Additionally, Roots Digital helps local SMEs acquire up to 50% funding for digital marketing services as an approved vendor under the Infocomm Media Development Authority’s Productivity Solutions Grant.

“With this acquisition, we are excited to expand in Singapore, with this move paving the way for future acquisitions that will broaden our offerings and add greater value to clients. The acquisition also serves as a strategic move that will synergize our other key strengths, such as IPO consultancy and AI-related services,” Dato’ Victor Hoo, group executive chairman and CEO of VCI Global, said.
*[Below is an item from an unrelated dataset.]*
bare Ru(0001), surface Ru atom (bonded to H and 9 Ru; level with the adsorbate-free surface's top heavy atom; one of 7 alike) beside the adsorbed product of the step SiH2* → SiH* + H* (earlier: SiH4 dissociates at its bond to H, then the fragment gives H to the face), coverage 0.99 per nm²; PBEsol ΔSCF on r2SCAN+rVV10 geometries (remark: its lab check passed, but had no case like this; one H had left the Si atom beforehand, which the equation doesn't show; the product may have lower forms); Ru 3d5/2 BE (vs. EF, one-point calibration to experiment) 279.70 eV; Ru 3d5/2 binding energy shift relative to the substrate peak -0.29 eV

California, USA – The Trade Desk has announced a definitive agreement to acquire Sincera, a digital advertising data company known for delivering objective and actionable insights to the advertising ecosystem.
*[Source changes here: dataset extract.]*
1. Ba2Sc2O5 (Pbam, No. 55): HSE06 volume 15.6 Å³/atom
2. Zr5TaSi4 (P4/m, No. 83): r2SCAN+rVV10 volume 18.1 Å³/atom
3. HgCd3Pb2 (R-3m): r2SCAN volume 25.4 Å³/atom
4. Rb2InGe4As7 (Cm, No. 8): r2SCAN volume 28.5 Å³/atom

Sincera has been a trusted partner of The Trade Desk in recent years, providing advertisers with tools to assess the quality of data from publishers and content providers. By enabling more accurate valuation of ad impressions, Sincera’s objective insights have become essential for optimising campaign investments as digital advertising channels and data sources continue to expand.

With this acquisition, Sincera’s tools will integrate into The Trade Desk’s platform, giving advertisers clearer insights into their purchases. It will also help publishers optimise data signals to boost advertising demand and fill rates, highlighting which signals are most valued by advertisers.

“In recent years, the digital advertising landscape has expanded rapidly with the emergence of new channels such as streaming TV, digital audio, and retail media. Sincera has done an amazing job of serving this expanding ecosystem with the right data that can improve performance for all participants in the ad tech supply chain,” Jeff Green, founder and CEO of The Trade Desk, said. 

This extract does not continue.